Published by ktsaou over 7 years ago

New to netdata? Check its demo: http://my-netdata.io

Release announced on twitter, hacker news, reddit r/linux, reddit r/sysadmin, reddit r/linuxadmin, reddit r/freebsd

Yet another release that makes netdata the fastest netdata ever!

This is probably the release with the largest changeset so far. A lot of work, by a lot of people made this release possible!

FreeBSD, MacOS and FreeNAS

Vladimir Kobal has done a magnificent work porting netdata to FreeBSD and MacOS.

Everything works:

cpu and interrupts, memory, disks (performance and space monitoring)
network interfaces and softnet
IPv4 and IPv6 metrics
processes and context switches
IPC (queues, semaphores, shared memory)
and of course all the netdata external plugins

Wow! Check it live on FreeBSD, at https://freebsd.my-netdata.io/

Backends

netdata supports data archiving to backend databases:

Graphite
OpenTSDB
Prometheus

and of course all the compatible ones (KairosDB, InfluxDB, Blueflood, etc)
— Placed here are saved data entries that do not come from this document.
Relaxed structures from a DFT study of FNO adsorbed on α-cristobalite SiO2(101) with 4.9 single silanols per nm²

They can include metastable forms and reference structures, such as a clean host or a free molecule. Learned potentials proposed many of the starting structures, and made any amorphous part.

A slab (FH16NO65Si32), relaxed in r2SCAN+rVV10 with the first 40 atoms held:
115
Lattice="12.8567 0 0 -2.0524 12.6918 0 0 0 25" pbc="T T F"
H 7.08 2.814 5
H 3.353 5.987 5
H -0.375 9.16 5
H 8.755 12.333 5
H 1.73 0.184 5.474
H 10.859 3.357 5.474
H 7.132 6.53 5.474
H 3.405 9.703 5.474
O 5.86 1.102 6.332
O 2.133 4.275 6.332
O 11.262 7.448 6.332
O 7.535 10.621 6.332
Si 6.589 2.542 6.355
Si 2.862 5.715 6.355
Si -0.866 8.888 6.355
Si 8.264 12.061 6.355
Si 2.254 0.294 6.843
O 9.267 0.518 6.773
Si 11.383 3.467 6.843
O 5.539 3.691 6.773
Si 7.656 6.64 6.843
O 1.812 6.864 6.773
Si 3.929 9.813 6.843
O 10.941 10.037 6.773
O 0 2.816 6.898
O 9.129 5.989 6.898
O 5.402 9.162 6.898
O 1.675 12.335 6.898
Si 5.232 0.017 7.345
O 2.383 1.84 7.29
Si 1.505 3.19 7.345
O 11.512 5.013 7.29
Si 10.634 6.363 7.345
O 7.785 8.186 7.29
Si 6.907 9.536 7.345
O 4.058 11.358 7.29
O 7.806 2.577 7.414
O 4.078 5.75 7.414
O 0.351 8.923 7.414
O 9.48 12.096 7.414
Si 9.108 1.721 7.849
O 10.408 2.679 7.862
Si 5.377 4.89 7.851
O 6.678 5.848 7.864
Si 1.651 8.067 7.853
O 2.955 9.018 7.865
Si 10.775 11.238 7.851
O -0.774 12.187 7.865
O 5.27 0.628 8.838
O 1.54 3.833 8.822
O 10.671 7.008 8.821
O 6.897 10.17 8.83
O 8.938 1.15 9.346
O 5.183 4.298 9.343
O 10.528 10.671 9.342
O 1.462 7.509 9.361
O 0.118 2.131 10.223
O 9.179 5.354 10.203
Si 4.611 0.375 10.288
Si 0.88 3.559 10.262
Si 9.987 6.755 10.254
O 5.465 8.537 10.304
Si 6.257 9.956 10.295
O 1.746 11.663 10.252
O 3.593 1.594 10.601
O -0.155 4.753 10.6
O 8.98 7.967 10.591
O 5.26 11.166 10.662
Si 9.419 1.385 10.875
Si 5.663 4.506 10.875
Si 1.914 7.696 10.903
Si 11.046 10.847 10.865
O -0.341 10.202 10.997
O 10.886 0.763 11.128
O 7.141 3.909 11.116
O 9.552 2.958 11.229
O 5.767 6.079 11.229
O 3.386 7.088 11.167
Si 8.683 4.31 11.347
O 2.014 9.248 11.349
O -1.664 12.404 11.272
O 5.744 0.383 11.438
Si 12.438 1.107 11.369
O 2.041 3.586 11.388
O 11.141 6.737 11.39
Si 4.941 7.453 11.386
O 7.445 9.956 11.389
Si 1.17 10.632 11.364
Si 3.358 2.714 11.746
Si -0.396 5.873 11.744
O 8.351 0.651 11.822
O 4.622 3.722 11.835
O 0.869 6.882 11.838
Si 8.748 9.076 11.75
O 10.028 10.061 11.846
Si 5.068 12.297 11.823
O -0.183 1.814 12.822
O 8.893 5.013 12.806
O 1.272 11.363 12.809
O 5.122 8.046 12.896
H 0.721 1.761 13.164
O 3.008 1.988 13.161
H 9.786 4.952 13.17
O -0.719 5.144 13.165
H 6.017 8.28 13.181
O 8.394 8.332 13.154
H 3.36 1.099 13.294
H -0.422 4.232 13.265
H 8.685 7.418 13.257
O 5.031 11.686 13.305
H 1.801 10.904 13.485
H 4.336 11.087 13.614
O 2.533 7.845 14.297
F 3.06 10.106 14.361
N 3.375 8.448 14.675

A slab (FH16NO65Si32), relaxed in r2SCAN+rVV10 with the first 40 atoms held:
115
Lattice="12.8567 0 0 -2.0524 12.6918 0 0 0 25" pbc="T T F"
H 7.08 2.814 5
H 3.353 5.987 5
H -0.375 9.16 5
H 8.755 12.333 5
H 1.73 0.184 5.474
H 10.859 3.357 5.474
H 7.132 6.53 5.474
H 3.405 9.703 5.474
O 5.86 1.102 6.332
O 2.133 4.275 6.332
O 11.262 7.448 6.332
O 7.535 10.621 6.332
Si 6.589 2.542 6.355
Si 2.862 5.715 6.355
Si -0.866 8.888 6.355
Si 8.264 12.061 6.355
Si 2.254 0.294 6.843
O 9.267 0.518 6.773
Si 11.383 3.467 6.843
O 5.539 3.691 6.773
Si 7.656 6.64 6.843
O 1.812 6.864 6.773
Si 3.929 9.813 6.843
O 10.941 10.037 6.773
O 0 2.816 6.898
O 9.129 5.989 6.898
O 5.402 9.162 6.898
O 1.675 12.335 6.898
Si 5.232 0.017 7.345
O 2.383 1.84 7.29
Si 1.505 3.19 7.345
O 11.512 5.013 7.29
Si 10.634 6.363 7.345
O 7.785 8.186 7.29
Si 6.907 9.536 7.345
O 4.058 11.358 7.29
O 7.806 2.577 7.414
O 4.078 5.75 7.414
O 0.351 8.923 7.414
O 9.48 12.096 7.414
Si 9.108 1.721 7.85
O 10.408 2.678 7.862
Si 5.377 4.89 7.851
O 6.678 5.848 7.864
Si 1.65 8.066 7.853
O 2.954 9.018 7.865
Si 10.775 11.238 7.851
O -0.774 12.187 7.865
O 5.271 0.632 8.836
O 1.54 3.832 8.823
O 10.671 7.009 8.821
O 6.903 10.169 8.83
O 8.935 1.154 9.349
O 5.184 4.299 9.343
O 10.53 10.672 9.343
O 1.458 7.502 9.358
O 0.114 2.138 10.229
O 9.188 5.351 10.207
O 1.736 11.676 10.246
Si 4.609 0.382 10.284
Si 0.881 3.564 10.264
Si 9.991 6.756 10.255
O 5.467 8.537 10.301
Si 6.259 9.955 10.291
O 3.597 1.606 10.598
O -0.149 4.763 10.602
O 8.98 7.964 10.594
O 5.26 11.166 10.649
Si 9.414 1.383 10.879
Si 5.665 4.511 10.875
Si 1.918 7.699 10.897
Si 11.047 10.85 10.866
O -0.341 10.207 11.004
O 10.882 0.764 11.13
O 7.142 3.913 11.115
O 9.546 2.954 11.241
O 5.772 6.083 11.227
O 3.39 7.084 11.151
O 2.024 9.256 11.317
O -1.667 12.408 11.273
O 5.743 0.383 11.434
Si 12.434 1.111 11.372
O 2.041 3.59 11.392
Si 8.684 4.311 11.351
O 11.146 6.744 11.39
Si 4.941 7.454 11.383
O 7.444 9.955 11.389
Si 1.175 10.635 11.356
Si 3.361 2.72 11.747
Si -0.389 5.883 11.746
O 8.349 0.642 11.825
O 4.623 3.731 11.837
O 0.874 6.895 11.843
Si 8.748 9.077 11.751
O 10.026 10.063 11.845
Si 5.063 12.29 11.815
O -0.189 1.814 12.826
O 8.892 5.018 12.809
O 1.297 11.351 12.807
O 5.117 8.044 12.895
H 0.714 1.76 13.17
O 3.016 1.992 13.162
H 9.784 4.957 13.174
O -0.71 5.155 13.168
H 6.01 8.295 13.17
O 8.396 8.336 13.157
H 3.375 1.107 13.297
H -0.413 4.243 13.268
H 8.68 7.42 13.256
O 5.013 11.659 13.29
H 1.841 10.888 13.469
H 4.332 11.031 13.565
N 2.938 8.321 14.181
F 3.029 10.018 14.37
O 3.184 7.847 15.146

A slab (FH16NO65Si32), relaxed in r2SCAN+rVV10 with the first 40 atoms held:
115
Lattice="12.8567 0 0 -2.0524 12.6918 0 0 0 25" pbc="T T F"
H 7.08 2.814 5
H 3.353 5.987 5
H -0.375 9.16 5
H 8.755 12.333 5
H 1.73 0.184 5.474
H 10.859 3.357 5.474
H 7.132 6.53 5.474
H 3.405 9.703 5.474
O 5.86 1.102 6.332
O 2.133 4.275 6.332
O 11.262 7.448 6.332
O 7.535 10.621 6.332
Si 6.589 2.542 6.355
Si 2.862 5.715 6.355
Si -0.866 8.888 6.355
Si 8.264 12.061 6.355
Si 2.254 0.294 6.843
O 9.267 0.518 6.773
Si 11.383 3.467 6.843
O 5.539 3.691 6.773
Si 7.656 6.64 6.843
O 1.812 6.864 6.773
Si 3.929 9.813 6.843
O 10.941 10.037 6.773
O 0 2.816 6.898
O 9.129 5.989 6.898
O 5.402 9.162 6.898
O 1.675 12.335 6.898
Si 5.232 0.017 7.345
O 2.383 1.84 7.29
Si 1.505 3.19 7.345
O 11.512 5.013 7.29
Si 10.634 6.363 7.345
O 7.785 8.186 7.29
Si 6.907 9.536 7.345
O 4.058 11.358 7.29
O 7.806 2.577 7.414
O 4.078 5.75 7.414
O 0.351 8.923 7.414
O 9.48 12.096 7.414
Si 9.109 1.72 7.85
Si 10.774 11.236 7.85
O 10.408 2.678 7.864
Si 5.378 4.893 7.855
O 6.681 5.848 7.863
Si 1.65 8.065 7.855
O 2.953 9.02 7.863
O -0.774 12.187 7.865
O 5.227 0.619 8.849
O 1.53 3.844 8.815
O 10.665 7.012 8.819
O 6.945 10.183 8.819
O 10.523 10.657 9.334
O 8.939 1.146 9.351
O 5.204 4.332 9.362
O 1.46 7.492 9.354
O 0.137 2.14 10.238
O 9.21 5.345 10.224
O 5.475 8.52 10.216
Si 4.608 0.411 10.327
Si 0.876 3.582 10.26
Si 9.996 6.762 10.258
Si 6.274 9.927 10.254
O 1.759 11.7 10.39
O -0.173 4.763 10.599
O 8.971 7.96 10.598
O 5.26 11.141 10.584
O 3.625 1.642 10.681
Si 9.441 1.371 10.876
Si 5.685 4.555 10.895
Si 1.932 7.694 10.892
Si 11.056 10.831 10.852
O -0.343 10.163 10.973
O 10.91 0.762 11.127
O 7.155 3.938 11.149
O 3.413 7.091 11.119
O 9.541 2.936 11.249
O -1.644 12.391 11.24
O 5.804 6.122 11.268
O 2.038 9.251 11.297
O 5.807 0.424 11.422
Si 12.469 1.096 11.371
O 2.046 3.643 11.37
Si 8.705 4.311 11.369
O 11.154 6.77 11.388
Si 4.951 7.49 11.362
O 7.425 9.944 11.387
Si 1.148 10.6 11.422
Si -0.388 5.896 11.74
Si 8.743 9.079 11.749
Si 5.093 12.262 11.734
O 8.389 0.596 11.831
Si 3.359 2.799 11.79
O 0.893 6.876 11.829
O 10.017 10.069 11.835
O 4.641 3.787 11.861
O -0.149 1.766 12.836
O 8.945 4.99 12.834
O 5.152 8.209 12.815
O 1.078 11.141 12.932
H 9.862 4.97 13.147
H 0.759 1.733 13.17
O 2.963 2.18 13.232
O -0.754 5.181 13.159
H 6.057 8.205 13.157
O 8.384 8.354 13.163
H 4.81 10.589 13.213
O 4.956 11.543 13.193
H -0.344 4.329 13.344
H 8.747 7.475 13.316
H 1.74 11.695 13.367
H 3.562 1.552 13.67
F 4.544 0.307 14.339
O 6.605 1.275 14.768
N 6.115 0.316 15.01
Relaxed surfaces of SbSr2S2La (P-3m1)

Miller indices refer to the conventional cell with roughly a = 4.4 Å, c = 10.6 Å. A slab's termination, or an adsorbate's site, needn't be the most stable one. Unless it was free, the lattice is the bulk crystal's, which may come from another functional.

A (01-12) slab (5 La, 10 S, 5 Sb and 10 Sr atoms), relaxed in r2SCAN+rVV10:
30
Lattice="4.3268 0 0 0 13.3324 0 0 0 28.315" pbc="T T F"
Sb 0 12.931 7.411
Sr 2.163 2.053 7.735
S 0 4.565 7.905
Sr 2.163 10.646 7.963
La 2.163 6.417 8.243
S 0 8.426 8.227
Sr 0 12.924 10.839
Sb 2.163 1.926 10.881
Sr 0 4.268 11.012
S 2.163 6.622 11.033
S 2.163 10.662 11.147
La 0 8.666 11.173
Sr 2.163 1.845 14.073
S 0 8.878 14.119
Sb 0 4.213 14.157
Sr 2.163 6.58 14.242
La 2.163 10.879 14.157
S 0 12.88 14.196
La 0 13.092 17.142
S 2.163 11.096 17.168
S 2.163 1.804 17.282
Sr 0 4.157 17.303
Sb 2.163 6.5 17.434
Sr 0 8.834 17.476
S 0 -0.001 20.088
La 2.163 2.009 20.072
S 0 3.86 20.41
Sr 2.163 11.112 20.352
Sr 2.163 6.373 20.58
Sb 0 8.827 20.904

A (01-13) slab (5 La, 10 S, 5 Sb and 10 Sr atoms), relaxed in r2SCAN+rVV10 with the first 11 atoms held:
30
Lattice="4.3268 0 0 -2.1634 15.7467 0 0 0 28.281" pbc="T T F"
Sb 0 0 12.016
Sr 0 13.435 12.589
S 2.163 11.216 13.068
La 0 9.211 13.328
S 2.163 7.206 13.589
Sr 0 4.986 14.068
Sb 2.163 2.675 14.64
Sr 0 0.364 15.213
S 0 13.891 15.692
La 2.163 11.886 15.952
S 0 9.881 16.213
S 2.163 5.603 8.038
La 0 3.819 8.268
S 2.163 1.858 8.45
Sr 2.163 15.279 8.861
Sb 0 12.862 9.15
Sr 2.163 10.681 9.932
S 0 8.547 10.515
La 2.163 6.573 10.65
S 0 4.555 11.025
Sr 2.163 2.263 11.494
Sr 2.163 7.739 16.977
Sb 0 5.386 17.48
Sr 2.163 3.031 17.751
S 0 0.784 18.269
La 0 14.622 18.377
S 2.163 12.723 18.785
Sr 0 10.675 19.301
Sr 0 6.495 20.434
Sb 2.163 8.681 20.362

Relaxed structures: Ge2SiN4

One point defect at a time was put into Ge2SiN4: N vacancy; Ge-on-Si antisite. The perfect cell has 28 atoms. Its lattice was held, and the atoms relaxed.

A neutral N vacancy in Ge2SiN4 (I-42d), 28-atom cell, spin-polarized, relaxed in r2SCAN (VASP):
27
Lattice="0 0 -6.6104 0 6.7279 0 6.7279 0 0" pbc="T T T"
Si 3.353 3.358 -6.608
N 4.709 0.155 -5.959
Ge 5.8 1.678 -5.811
Ge 1.051 5.169 -5.748
N 4.772 3.19 -5.621
N 1.935 3.51 -5.633
Si 3.364 6.662 -4.895
N 0.192 1.366 -4.365
N 6.569 5.324 -4.317
Ge 1.666 2.468 -4.149
Ge 5.091 4.246 -4.148
N 3.167 1.39 -3.986
N 3.567 5.269 -3.92
Si 0.002 6.718 -3.306
N 5.321 3.196 -2.654
N 1.404 3.533 -2.656
Ge 4.262 1.678 -2.489
Ge 2.445 5.044 -2.46
N 5.305 0.161 -2.318
N 1.433 6.579 -2.339
Si 0.002 3.384 -1.635
N 3.189 1.985 -1.039
N 3.483 4.832 -0.935
Ge 1.67 0.889 -0.776
Ge 5.06 5.816 -0.824
N 0.117 1.947 -0.687
N 6.595 4.804 -0.626

A neutral Ge-on-Si antisite in Ge2SiN4 (I-42d), 28-atom cell, relaxed in PBEsol (VASP):
{"group": "P-4", "cell": {"a": 6.731, "c": 6.612}, "sites": [["Ge", "1b", 0, 0, 0.5], ["Ge", "4h", 0.1348, 0.7485, 0.1204], ["Ge", "4h", 0.2512, 0.3704, 0.3732], ["N", "4h", 0.0231, 0.2242, 0.3445], ["N", "4h", 0.0234, 0.2869, 0.8951], ["N", "4h", 0.2142, 0.5244, 0.6012], ["N", "4h", 0.2884, 0.5242, 0.1468], ["Si", "1c", 0.5, 0.5, 0], ["Si", "2g", 0, 0.5, 0.7471]]}

Relaxed structures: Pt(001) on LaInO3(100) (orthorhombic perovskite structure)

The metal film is strained to fit the substrate, and the learned potential PET-MAD placed it. DFT then relaxed the substrate's upper half and the film's two nearest planes, with the rest of the film rigid.

The substrate's slab alone (8 In, 8 La and 24 O atoms), relaxed in r2SCAN+rVV10:
40
Lattice="0 5.7177 0 -8.2191 0 0 0 0 29.4037" pbc="T T F"
O -8.079 1.949 5.5
O -4.254 1.949 5.5
O -6.166 5.07 6.036
La -2.057 2.728 6.146
In -8.105 0.088 6.436
In -4.227 0.088 6.436
O -2.057 0.398 6.503
La -6.167 2.8 6.546
O -3.632 4.03 7.493
O -0.48 4.03 7.493
O -7.757 1.063 8.28
O -4.57 1.062 8.282
O -6.165 3.534 9.017
La -2.056 5.594 8.975
In -8.184 2.884 9.303
In -4.146 2.883 9.303
O -2.055 2.26 9.425
La -6.165 0.092 9.751
O -3.622 4.599 10.513
O -0.487 4.599 10.513
O -7.732 1.74 11.127
O -4.597 1.74 11.127
La -2.055 2.95 11.889
O -6.165 5.118 12.215
In -4.075 0.024 12.337
In -0.036 0.024 12.337
O -2.056 0.674 12.623
La -6.167 2.735 12.666
O -3.646 3.923 13.36
O -0.459 3.92 13.357
O -7.742 1.171 14.145
O -4.59 1.171 14.146
O -6.167 3.256 15.138
La -2.059 5.659 15.092
In -3.996 2.947 15.204
In -0.119 2.947 15.203
La -6.167 5.587 15.493
O -2.057 2.211 15.603
O -3.97 4.809 16.14
O -0.145 4.808 16.139

The strained film alone (24 Pt atoms), relaxed in r2SCAN+rVV10:
24
Lattice="0 5.7177 0 -8.2191 0 0 0 0 29.4037" pbc="T T F"
Pt -7.874 1.585 18.497
Pt -5.135 1.585 18.497
Pt -2.395 1.585 18.497
Pt -7.874 4.444 18.497
Pt -5.135 4.444 18.497
Pt -2.395 4.444 18.497
Pt -6.503 0.158 20.38
Pt -3.763 0.158 20.38
Pt -1.024 0.158 20.38
Pt -6.503 3.017 20.38
Pt -3.763 3.017 20.38
Pt -1.024 3.017 20.38
Pt -7.871 1.591 22.282
Pt -5.131 1.591 22.282
Pt -2.391 1.591 22.282
Pt -7.871 4.45 22.282
Pt -5.131 4.45 22.282
Pt -2.391 4.45 22.282
Pt -6.501 0.162 24.245
Pt -3.761 0.162 24.245
Pt -1.022 0.162 24.245
Pt -6.501 3.021 24.245
Pt -3.761 3.021 24.245
Pt -1.022 3.021 24.245

Relaxed crystal structures

Cs2PtF6 (Fm-3m), relaxed in HSE06:
{"group": "Fm-3m", "cell": {"a": 9.208}, "sites": [["Cs", "8c", 0.25, 0.25, 0.25], ["Pt", "4a", 0, 0, 0], ["F", "24e", 0.2102, 0, 0]]}

K2PtF6 (P-3m1), relaxed in HSE06:
{"group": "P-3m1", "cell": {"a": 5.844, "c": 4.703}, "sites": [["K", "2d", "1/3", "2/3", 0.7135], ["Pt", "1a", 0, 0, 0], ["F", "6i", 0.1607, -0.1607, 0.2224]]}

Tl2PtF6 (P-3m1), relaxed in HSE06:
{"group": "P-3m1", "cell": {"a": 6.062, "c": 4.98}, "sites": [["Tl", "2d", "1/3", "2/3", 0.7114], ["Pt", "1a", 0, 0, 0], ["F", "6i", 0.1544, -0.1544, 0.2127]]}

Tl2PtF6 (Fm-3m), relaxed in HSE06:
{"group": "Fm-3m", "cell": {"a": 8.829}, "sites": [["Tl", "8c", 0.25, 0.25, 0.25], ["Pt", "4a", 0, 0, 0], ["F", "24e", 0.219, 0, 0]]}

Hg2PtF6 (R-3), relaxed in HSE06:
{"group": "R-3", "cell": {"a": 8.121, "c": 8.949}, "sites": [["Hg", "6c", 0, 0, 0.3583], ["Pt", "3a", 0, 0, 0], ["F", "18f", 0.1388, -0.0673, 0.1391]]}

PbPtF4 (I4/mcm), relaxed in HSE06:
{"group": "I4/mcm", "cell": {"a": 6.032, "c": 10.711}, "sites": [["Pb", "4a", 0, 0, 0.25], ["Pt", "4d", 0, 0.5, 0], ["F", "16l", 0.1623, 0.6623, 0.1331]]}

Hg2PtF6 (I4/mmm), relaxed in HSE06:
{"group": "I4/mmm", "cell": {"a": 6.375, "c": 10.734}, "sites": [["Hg", "4e", 0, 0, 0.3825], ["Pt", "2a", 0, 0, 0], ["F", "4e", 0, 0, 0.1816], ["F", "8h", 0.2141, 0.2141, 0]]}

With this feature netdata can interface with your existing devops infrastructure and allow you to visualize its metrics with other tools, like grafana.

New Plugins

Ilya Mashchenko has created most of the python data collection plugins in this release! He rocks!

Systemd Services (real-time monitoring of the resource utilization of all systemd services, using cgroups!)
FPing (network latency and jitter monitoring with netdata!)
Postgres databases @facetoe, @moumoul
Vanish disk cache (v3 and v4) @l2isbad
ElasticSearch @l2isbad
HAproxy @l2isbad
FreeRadius @l2isbad, @lgz
mdstat (RAID) @l2isbad
ISC bind (via rndc) @l2isbad
ISC dhcpd @l2isbad, @lgz
Fail2Ban @l2isbad
OpenVPN status log @l2isbad, @lgz
NUMA memory @tycho
CPU Idle States @tycho
gunicorn @deltaskelta
ECC memory hardware errors
IPC semaphores
uptime ( with a nice badge too: )

Improved Plugins

netfilter conntrack
MySQL/MariaDB (replication) @l2isbad
ipfs @pjz
cpufreq @tycho
hddtemp @l2isbad
sensors @l2isbad
nginx @leolovenet
nginx_log @paulfantom
phpfpm @leolovenet
redis @leolovenet
dovecot @justohall
cgroups
disk space
apps.plugin
/proc/interrupts @rlefevre
/proc/softirqs @rlefevre
/proc/vmstat (system memory charts)
/proc/net/snmp6 (IPv6 charts)
/proc/self/meminfo (system memory charts)
/proc/net/dev (network interfaces)
tc (linux QoS)

New and Improved Alarms

MySQL/MariaDB alarms (incl. replication)
IPFS alarms
HAproxy alarms
UDP buffer alarms
TCP AttemptFails
ECC memory alarms
netfilter connections alarms

New Alarm Notification Methods

messagebird.com @tech-no-logical
pagerduty.com @jimcooley
pushbullet.com @tperalta82
twilio.com @shadycuz
HipChat
kafka

Shell Integration

Shell scripts can now query netdata easily!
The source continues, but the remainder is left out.